That's a seriously strange timezone you're inhabiting, Wiliiam ..
fly.hiwaay.net processed this at Sun, 10 Jan 2016 10:34:11 -0600

 > On 01/10/16 10:03, Ian Smith wrote:
[..]

 > > So I'm looking for some utility, preferably in the base system but a
 > > port/pkg could do, that can just burn one CPU (ie is single-threaded)
 > > for a specified number of iterations.  And not for a specified time -
 > > which would use system time to query time - nor in any interpreted
 > > (syscall-rich) language.
 > > 
 > > A little pre- and/or post-loop reporting is not a problem.
 > > 
 > > I'm likely missing something quite obvious; suggestions welcome.
 > > 
 > > cheers, Ian  (please cc me, I'm subscribed to the daily digest)

 > Well, this (benchmarking) really strikes a chord w/ me, I have done
 > *extensive* benchmarking of compiled code (simple benchmarking code & full-up
 > analysis codes) under different compiler/OS combos over 25-ish years. FWIW
 > most compilers I am familiar with have an option to compile
 > single-core/thread/CPU code, which might serve your needs. Also most recent
 > (last 15-ish years) pay attention to environment variables such as
 > OMP_NUM_THREADS & kin, even if they don't use OpenMP coding/directives. This
 > can be used to make 1 process use a specified number of threads/cores/CPU's,
 > up to a compiled-in/hardwired limit.

**Work instructions**
Please name the one environment variable that is spelled out in the email exchange about single-threaded CPU benchmarking.

**Information shown**
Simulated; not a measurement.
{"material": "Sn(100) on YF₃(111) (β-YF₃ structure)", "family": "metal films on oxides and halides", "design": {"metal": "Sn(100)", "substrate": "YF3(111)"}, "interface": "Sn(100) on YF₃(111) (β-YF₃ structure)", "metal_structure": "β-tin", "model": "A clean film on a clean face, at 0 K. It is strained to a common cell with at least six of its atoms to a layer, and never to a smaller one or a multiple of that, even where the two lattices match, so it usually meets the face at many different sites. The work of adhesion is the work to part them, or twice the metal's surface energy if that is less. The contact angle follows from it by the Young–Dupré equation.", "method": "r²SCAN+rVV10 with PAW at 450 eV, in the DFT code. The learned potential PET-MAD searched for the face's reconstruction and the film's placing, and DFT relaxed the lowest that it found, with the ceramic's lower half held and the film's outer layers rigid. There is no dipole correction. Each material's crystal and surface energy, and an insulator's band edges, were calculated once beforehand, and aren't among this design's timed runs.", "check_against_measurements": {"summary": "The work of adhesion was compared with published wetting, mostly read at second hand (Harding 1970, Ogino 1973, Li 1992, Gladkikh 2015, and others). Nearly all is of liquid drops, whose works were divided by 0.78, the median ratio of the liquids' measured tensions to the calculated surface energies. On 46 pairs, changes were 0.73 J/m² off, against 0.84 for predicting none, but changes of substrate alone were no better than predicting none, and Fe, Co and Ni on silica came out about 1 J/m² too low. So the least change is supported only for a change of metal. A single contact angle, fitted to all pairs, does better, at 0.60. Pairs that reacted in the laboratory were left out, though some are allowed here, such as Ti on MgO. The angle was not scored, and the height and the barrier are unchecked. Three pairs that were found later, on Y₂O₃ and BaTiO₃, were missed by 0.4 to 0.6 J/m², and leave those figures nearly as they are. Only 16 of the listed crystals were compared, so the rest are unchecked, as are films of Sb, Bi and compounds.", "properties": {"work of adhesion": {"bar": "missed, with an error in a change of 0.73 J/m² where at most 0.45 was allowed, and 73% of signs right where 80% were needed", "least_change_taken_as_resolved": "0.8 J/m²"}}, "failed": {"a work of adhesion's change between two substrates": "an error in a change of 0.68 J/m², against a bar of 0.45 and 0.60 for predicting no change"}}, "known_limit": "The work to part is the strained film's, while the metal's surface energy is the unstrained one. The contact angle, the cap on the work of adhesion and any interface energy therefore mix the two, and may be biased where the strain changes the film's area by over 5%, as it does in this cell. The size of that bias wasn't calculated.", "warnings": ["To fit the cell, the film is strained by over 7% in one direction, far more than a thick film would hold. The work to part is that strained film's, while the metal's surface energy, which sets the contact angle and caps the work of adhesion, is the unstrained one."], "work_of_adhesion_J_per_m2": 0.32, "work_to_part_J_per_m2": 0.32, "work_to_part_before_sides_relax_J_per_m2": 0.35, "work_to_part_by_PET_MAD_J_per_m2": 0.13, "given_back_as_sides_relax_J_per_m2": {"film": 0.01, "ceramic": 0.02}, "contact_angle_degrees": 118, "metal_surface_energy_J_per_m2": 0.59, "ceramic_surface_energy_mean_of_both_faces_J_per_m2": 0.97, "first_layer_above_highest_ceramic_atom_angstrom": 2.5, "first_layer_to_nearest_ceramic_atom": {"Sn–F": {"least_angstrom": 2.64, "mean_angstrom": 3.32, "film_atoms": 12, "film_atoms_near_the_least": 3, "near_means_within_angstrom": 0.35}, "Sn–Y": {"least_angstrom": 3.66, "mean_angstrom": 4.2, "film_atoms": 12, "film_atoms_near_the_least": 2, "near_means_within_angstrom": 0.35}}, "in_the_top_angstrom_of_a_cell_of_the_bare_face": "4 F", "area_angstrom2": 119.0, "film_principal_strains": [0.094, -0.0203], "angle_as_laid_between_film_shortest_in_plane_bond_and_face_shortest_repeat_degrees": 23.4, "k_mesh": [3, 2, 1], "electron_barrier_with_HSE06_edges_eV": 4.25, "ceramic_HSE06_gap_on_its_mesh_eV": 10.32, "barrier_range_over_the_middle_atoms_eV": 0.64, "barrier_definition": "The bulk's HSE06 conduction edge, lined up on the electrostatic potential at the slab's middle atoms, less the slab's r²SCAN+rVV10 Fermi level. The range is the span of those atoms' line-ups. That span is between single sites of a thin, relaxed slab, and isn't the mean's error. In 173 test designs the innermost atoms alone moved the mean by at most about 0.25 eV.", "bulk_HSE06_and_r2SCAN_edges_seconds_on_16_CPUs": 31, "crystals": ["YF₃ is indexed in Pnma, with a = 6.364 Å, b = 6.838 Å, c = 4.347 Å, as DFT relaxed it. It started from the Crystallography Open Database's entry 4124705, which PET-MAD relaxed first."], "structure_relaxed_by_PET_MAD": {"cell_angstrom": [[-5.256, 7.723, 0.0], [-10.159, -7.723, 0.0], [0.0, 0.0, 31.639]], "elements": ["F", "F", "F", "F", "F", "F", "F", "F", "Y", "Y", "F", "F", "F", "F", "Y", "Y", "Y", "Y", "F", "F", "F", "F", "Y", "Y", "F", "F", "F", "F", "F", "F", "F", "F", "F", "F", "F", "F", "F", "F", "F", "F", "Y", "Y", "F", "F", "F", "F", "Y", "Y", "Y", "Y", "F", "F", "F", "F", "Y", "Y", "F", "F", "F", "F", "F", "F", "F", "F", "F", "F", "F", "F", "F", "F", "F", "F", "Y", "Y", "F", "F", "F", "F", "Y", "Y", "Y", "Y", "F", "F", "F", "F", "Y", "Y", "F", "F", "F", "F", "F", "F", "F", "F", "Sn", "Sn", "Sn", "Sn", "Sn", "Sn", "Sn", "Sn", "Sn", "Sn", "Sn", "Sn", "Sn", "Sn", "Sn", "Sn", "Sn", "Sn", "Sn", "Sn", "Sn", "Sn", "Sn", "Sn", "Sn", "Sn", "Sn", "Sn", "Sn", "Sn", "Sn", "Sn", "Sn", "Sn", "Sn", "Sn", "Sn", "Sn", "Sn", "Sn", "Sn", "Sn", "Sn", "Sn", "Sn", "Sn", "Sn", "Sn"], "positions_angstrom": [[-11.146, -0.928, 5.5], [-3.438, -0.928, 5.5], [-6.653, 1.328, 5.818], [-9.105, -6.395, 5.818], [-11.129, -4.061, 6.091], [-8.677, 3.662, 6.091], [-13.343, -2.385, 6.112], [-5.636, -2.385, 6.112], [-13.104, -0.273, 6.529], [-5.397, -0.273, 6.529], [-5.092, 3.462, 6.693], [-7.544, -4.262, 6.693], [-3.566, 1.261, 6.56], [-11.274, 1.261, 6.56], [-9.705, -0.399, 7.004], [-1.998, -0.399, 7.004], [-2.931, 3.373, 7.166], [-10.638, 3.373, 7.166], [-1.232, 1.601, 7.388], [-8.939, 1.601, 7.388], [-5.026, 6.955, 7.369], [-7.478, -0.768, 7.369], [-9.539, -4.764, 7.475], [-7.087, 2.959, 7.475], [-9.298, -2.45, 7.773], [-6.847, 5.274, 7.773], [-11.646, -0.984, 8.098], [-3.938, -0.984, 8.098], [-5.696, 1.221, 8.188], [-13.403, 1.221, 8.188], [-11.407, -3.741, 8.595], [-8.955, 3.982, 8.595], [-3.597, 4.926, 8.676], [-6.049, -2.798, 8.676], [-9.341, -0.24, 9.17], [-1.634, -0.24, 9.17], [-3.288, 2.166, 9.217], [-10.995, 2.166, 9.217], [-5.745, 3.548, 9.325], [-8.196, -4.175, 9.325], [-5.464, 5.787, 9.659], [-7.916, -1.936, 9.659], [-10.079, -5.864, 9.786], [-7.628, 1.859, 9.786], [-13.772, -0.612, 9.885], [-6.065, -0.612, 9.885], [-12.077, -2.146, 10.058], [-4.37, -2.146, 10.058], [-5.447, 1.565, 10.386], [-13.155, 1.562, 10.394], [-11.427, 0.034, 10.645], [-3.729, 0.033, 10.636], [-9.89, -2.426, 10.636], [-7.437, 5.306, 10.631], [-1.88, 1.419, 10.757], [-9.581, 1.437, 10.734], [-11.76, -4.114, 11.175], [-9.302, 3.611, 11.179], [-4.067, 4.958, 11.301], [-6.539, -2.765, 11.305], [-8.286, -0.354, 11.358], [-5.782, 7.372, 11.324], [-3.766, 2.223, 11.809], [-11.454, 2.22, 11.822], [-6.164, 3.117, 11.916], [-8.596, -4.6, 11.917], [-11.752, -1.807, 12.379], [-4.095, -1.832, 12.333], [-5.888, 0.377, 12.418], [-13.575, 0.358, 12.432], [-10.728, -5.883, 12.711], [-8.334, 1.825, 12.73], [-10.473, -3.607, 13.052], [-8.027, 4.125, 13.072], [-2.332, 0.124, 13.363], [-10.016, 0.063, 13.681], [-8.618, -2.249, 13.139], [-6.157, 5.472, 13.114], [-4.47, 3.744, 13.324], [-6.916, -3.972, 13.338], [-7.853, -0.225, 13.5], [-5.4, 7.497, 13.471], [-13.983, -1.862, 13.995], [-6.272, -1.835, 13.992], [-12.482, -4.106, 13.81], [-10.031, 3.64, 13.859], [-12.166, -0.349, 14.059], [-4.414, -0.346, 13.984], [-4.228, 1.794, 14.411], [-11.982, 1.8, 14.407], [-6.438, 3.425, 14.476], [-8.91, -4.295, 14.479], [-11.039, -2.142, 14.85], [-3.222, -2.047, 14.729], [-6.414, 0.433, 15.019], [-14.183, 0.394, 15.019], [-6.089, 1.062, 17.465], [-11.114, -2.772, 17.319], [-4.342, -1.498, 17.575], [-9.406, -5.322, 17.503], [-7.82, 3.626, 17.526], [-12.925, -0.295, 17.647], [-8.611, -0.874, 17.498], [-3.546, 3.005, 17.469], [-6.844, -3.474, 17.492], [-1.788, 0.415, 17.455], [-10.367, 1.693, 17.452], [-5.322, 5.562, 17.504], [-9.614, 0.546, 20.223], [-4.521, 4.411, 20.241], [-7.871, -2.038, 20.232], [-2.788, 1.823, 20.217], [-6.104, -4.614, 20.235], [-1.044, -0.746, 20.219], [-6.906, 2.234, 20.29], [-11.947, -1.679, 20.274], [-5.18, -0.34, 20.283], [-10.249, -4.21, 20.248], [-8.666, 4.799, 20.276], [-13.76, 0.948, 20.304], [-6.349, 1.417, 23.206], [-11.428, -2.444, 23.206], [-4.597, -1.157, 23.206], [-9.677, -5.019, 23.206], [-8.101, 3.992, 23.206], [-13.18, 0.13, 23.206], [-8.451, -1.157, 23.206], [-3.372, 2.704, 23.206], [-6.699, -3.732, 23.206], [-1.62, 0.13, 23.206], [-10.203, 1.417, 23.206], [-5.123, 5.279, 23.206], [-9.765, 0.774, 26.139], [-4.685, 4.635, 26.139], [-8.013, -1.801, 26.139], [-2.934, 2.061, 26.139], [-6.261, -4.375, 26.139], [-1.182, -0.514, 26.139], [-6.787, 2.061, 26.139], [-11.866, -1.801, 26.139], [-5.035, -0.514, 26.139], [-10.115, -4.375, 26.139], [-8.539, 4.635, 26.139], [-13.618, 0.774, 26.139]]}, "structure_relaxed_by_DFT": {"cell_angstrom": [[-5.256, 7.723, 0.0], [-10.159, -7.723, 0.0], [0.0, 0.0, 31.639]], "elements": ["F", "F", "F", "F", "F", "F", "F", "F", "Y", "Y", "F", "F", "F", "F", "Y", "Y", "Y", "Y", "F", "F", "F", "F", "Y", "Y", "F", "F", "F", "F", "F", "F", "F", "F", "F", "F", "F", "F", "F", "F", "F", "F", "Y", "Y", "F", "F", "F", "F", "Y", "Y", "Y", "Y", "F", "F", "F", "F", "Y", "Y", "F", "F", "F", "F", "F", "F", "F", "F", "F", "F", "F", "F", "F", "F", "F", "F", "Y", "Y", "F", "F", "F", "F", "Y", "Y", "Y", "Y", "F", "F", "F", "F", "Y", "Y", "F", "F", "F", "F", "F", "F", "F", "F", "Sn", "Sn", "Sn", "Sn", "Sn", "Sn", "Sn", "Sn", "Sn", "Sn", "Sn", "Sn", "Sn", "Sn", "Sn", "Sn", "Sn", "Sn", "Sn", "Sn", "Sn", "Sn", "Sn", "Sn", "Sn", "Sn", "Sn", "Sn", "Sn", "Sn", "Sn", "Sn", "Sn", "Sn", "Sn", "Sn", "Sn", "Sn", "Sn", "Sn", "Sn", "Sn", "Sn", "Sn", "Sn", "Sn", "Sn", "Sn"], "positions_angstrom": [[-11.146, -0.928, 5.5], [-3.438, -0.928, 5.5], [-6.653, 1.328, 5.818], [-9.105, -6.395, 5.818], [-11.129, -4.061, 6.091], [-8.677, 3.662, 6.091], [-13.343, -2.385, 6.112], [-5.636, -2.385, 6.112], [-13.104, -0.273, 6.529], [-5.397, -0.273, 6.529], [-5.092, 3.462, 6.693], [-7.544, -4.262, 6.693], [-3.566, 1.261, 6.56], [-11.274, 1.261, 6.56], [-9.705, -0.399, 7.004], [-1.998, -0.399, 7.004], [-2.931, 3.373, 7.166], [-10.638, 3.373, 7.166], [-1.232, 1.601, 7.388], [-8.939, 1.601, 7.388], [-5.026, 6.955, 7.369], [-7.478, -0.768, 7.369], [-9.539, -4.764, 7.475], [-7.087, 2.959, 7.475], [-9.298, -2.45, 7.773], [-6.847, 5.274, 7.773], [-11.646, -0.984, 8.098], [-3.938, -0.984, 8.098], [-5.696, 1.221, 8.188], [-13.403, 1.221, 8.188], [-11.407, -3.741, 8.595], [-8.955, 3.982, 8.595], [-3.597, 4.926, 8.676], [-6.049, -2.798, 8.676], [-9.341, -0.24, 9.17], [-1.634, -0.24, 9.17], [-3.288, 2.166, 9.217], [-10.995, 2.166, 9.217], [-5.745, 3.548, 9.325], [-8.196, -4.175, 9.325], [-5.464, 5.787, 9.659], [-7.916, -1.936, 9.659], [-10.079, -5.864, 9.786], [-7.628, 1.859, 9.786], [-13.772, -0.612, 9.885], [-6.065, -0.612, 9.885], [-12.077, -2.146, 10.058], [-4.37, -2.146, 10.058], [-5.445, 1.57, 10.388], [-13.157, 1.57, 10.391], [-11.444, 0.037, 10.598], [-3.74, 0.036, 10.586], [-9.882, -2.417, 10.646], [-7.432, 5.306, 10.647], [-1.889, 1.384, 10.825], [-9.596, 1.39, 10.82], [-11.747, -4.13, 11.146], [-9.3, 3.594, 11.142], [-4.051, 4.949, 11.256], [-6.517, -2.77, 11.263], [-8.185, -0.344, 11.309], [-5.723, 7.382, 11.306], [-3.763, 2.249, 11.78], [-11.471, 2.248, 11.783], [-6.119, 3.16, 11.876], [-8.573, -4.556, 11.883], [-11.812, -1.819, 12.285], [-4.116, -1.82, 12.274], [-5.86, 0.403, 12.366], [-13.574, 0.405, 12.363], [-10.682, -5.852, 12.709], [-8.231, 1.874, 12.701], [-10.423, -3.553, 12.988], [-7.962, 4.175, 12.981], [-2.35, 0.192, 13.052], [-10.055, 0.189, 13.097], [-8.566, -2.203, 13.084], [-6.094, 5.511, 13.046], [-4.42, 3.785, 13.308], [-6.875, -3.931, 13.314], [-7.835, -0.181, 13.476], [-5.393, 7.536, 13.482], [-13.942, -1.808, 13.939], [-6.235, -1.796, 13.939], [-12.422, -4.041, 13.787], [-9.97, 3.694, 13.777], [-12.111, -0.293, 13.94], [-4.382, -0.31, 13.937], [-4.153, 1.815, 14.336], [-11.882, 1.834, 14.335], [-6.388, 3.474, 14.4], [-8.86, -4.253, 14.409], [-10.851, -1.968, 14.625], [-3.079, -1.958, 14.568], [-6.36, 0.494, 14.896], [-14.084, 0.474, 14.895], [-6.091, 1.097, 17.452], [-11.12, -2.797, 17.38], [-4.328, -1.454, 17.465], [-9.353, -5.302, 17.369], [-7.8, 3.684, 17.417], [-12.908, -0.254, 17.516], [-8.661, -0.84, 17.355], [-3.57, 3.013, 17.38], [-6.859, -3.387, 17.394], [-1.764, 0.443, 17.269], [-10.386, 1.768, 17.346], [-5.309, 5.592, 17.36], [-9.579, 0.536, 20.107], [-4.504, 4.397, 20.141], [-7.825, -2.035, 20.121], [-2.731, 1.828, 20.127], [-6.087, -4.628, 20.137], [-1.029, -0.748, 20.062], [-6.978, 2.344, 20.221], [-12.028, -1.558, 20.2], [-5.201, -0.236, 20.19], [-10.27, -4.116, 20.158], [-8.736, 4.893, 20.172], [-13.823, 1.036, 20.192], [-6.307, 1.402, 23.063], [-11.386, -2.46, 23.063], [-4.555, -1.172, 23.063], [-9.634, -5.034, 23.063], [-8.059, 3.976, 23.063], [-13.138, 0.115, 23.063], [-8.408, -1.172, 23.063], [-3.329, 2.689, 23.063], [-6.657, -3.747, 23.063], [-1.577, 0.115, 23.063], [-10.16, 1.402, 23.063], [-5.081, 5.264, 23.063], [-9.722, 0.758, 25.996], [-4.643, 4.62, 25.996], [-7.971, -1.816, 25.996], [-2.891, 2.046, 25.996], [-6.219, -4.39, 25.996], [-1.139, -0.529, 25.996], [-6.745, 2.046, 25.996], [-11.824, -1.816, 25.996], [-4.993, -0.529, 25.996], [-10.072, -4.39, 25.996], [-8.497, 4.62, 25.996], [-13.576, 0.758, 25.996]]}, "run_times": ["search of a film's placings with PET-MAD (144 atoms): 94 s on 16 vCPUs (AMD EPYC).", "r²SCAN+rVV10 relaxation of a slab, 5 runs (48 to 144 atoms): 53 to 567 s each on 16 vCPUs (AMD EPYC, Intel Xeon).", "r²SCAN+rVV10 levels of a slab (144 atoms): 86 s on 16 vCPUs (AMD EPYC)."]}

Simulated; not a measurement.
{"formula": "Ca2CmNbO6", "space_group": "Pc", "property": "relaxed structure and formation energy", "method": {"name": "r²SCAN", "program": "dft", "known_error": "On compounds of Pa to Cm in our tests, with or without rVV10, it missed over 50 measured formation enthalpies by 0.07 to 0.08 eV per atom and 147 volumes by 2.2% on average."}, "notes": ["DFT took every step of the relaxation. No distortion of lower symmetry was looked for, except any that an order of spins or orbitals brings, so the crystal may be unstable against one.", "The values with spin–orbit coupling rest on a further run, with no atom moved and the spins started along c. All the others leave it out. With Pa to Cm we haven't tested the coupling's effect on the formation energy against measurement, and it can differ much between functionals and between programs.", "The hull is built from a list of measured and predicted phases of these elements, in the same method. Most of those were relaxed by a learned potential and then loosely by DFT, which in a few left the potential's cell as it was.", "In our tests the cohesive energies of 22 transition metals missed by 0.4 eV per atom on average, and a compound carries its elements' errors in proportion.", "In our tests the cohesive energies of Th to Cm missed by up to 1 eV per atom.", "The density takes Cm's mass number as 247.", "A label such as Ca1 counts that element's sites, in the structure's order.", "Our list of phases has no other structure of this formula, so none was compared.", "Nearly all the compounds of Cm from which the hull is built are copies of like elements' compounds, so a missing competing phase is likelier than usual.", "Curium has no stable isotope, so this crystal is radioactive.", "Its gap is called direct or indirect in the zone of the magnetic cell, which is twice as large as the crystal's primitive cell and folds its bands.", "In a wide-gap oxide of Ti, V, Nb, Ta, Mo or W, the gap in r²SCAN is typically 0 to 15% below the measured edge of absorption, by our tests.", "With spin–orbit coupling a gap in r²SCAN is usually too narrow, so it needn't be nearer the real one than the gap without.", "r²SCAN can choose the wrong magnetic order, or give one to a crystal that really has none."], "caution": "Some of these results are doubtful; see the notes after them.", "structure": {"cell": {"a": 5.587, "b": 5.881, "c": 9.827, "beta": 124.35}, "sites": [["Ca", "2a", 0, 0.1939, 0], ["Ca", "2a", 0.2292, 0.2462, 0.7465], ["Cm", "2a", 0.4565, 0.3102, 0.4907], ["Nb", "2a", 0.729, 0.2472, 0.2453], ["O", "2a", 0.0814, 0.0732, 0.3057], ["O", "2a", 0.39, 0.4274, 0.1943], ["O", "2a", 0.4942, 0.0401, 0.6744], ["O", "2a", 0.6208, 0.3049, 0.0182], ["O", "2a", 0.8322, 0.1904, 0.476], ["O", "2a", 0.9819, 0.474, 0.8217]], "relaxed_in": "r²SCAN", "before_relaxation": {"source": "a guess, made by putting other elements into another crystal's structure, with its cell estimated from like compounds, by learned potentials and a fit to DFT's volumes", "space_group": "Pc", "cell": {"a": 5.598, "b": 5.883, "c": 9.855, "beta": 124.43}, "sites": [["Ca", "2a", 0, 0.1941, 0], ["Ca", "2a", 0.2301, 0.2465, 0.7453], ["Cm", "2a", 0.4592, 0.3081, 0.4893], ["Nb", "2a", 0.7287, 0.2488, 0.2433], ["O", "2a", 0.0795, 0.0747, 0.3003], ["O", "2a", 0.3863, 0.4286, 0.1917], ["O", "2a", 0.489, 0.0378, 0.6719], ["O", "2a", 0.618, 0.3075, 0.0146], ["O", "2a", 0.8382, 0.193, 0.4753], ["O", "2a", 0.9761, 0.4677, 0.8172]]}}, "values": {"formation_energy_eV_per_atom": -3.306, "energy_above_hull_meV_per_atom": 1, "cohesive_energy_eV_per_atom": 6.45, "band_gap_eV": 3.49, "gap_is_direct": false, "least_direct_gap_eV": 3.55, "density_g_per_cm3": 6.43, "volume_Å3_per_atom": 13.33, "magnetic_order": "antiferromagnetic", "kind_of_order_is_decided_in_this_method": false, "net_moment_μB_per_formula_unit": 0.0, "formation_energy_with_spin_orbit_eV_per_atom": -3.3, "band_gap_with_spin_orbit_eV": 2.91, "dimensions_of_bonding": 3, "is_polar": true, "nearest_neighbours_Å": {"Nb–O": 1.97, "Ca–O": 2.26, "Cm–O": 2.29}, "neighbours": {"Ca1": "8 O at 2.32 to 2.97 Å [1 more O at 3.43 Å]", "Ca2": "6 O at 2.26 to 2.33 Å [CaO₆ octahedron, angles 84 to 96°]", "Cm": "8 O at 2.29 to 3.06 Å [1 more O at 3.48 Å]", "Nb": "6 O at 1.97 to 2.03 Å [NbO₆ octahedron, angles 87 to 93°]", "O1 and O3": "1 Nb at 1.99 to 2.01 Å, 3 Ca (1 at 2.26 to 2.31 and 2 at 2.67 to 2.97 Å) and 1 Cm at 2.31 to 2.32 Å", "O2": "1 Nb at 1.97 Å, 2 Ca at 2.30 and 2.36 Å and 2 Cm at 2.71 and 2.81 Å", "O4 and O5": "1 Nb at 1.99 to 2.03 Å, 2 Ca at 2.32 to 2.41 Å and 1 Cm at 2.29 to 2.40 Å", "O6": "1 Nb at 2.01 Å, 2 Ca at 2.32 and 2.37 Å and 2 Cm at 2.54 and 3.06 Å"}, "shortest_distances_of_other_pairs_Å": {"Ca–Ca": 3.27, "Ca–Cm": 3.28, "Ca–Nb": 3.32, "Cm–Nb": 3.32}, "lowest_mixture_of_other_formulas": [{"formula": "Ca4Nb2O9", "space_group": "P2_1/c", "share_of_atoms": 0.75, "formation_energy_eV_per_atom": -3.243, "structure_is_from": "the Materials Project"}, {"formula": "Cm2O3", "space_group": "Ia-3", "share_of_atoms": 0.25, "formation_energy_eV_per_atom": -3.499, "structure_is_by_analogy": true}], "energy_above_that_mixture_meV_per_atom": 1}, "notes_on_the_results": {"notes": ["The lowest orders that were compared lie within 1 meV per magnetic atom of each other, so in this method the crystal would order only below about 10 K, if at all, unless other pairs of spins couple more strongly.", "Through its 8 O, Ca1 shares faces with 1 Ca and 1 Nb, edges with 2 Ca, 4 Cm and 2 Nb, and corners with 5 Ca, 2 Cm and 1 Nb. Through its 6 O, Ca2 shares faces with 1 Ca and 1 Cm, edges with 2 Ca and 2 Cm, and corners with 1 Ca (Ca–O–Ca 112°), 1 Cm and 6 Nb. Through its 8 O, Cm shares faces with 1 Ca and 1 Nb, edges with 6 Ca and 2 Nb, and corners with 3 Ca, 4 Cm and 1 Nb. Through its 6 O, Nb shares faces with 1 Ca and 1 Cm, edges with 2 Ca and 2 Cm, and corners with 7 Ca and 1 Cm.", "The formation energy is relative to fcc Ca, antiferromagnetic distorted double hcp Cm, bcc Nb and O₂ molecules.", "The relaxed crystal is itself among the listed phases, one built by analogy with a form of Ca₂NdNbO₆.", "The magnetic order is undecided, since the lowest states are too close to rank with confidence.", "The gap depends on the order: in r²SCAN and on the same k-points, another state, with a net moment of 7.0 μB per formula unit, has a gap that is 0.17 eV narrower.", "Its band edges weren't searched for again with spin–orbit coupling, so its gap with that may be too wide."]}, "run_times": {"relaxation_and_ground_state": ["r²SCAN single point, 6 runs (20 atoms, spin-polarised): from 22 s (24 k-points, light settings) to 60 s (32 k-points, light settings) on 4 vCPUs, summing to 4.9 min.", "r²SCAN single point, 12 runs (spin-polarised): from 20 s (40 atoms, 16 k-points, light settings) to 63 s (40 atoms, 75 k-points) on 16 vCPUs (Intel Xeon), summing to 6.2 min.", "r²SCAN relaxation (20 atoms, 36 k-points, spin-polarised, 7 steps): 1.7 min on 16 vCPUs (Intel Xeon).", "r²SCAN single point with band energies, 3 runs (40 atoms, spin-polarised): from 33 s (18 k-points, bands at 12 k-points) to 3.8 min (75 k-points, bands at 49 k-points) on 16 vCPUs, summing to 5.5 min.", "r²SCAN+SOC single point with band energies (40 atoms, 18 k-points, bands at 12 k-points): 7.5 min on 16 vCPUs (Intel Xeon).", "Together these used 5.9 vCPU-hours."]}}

**Exercise response**
OMP_NUM_THREADS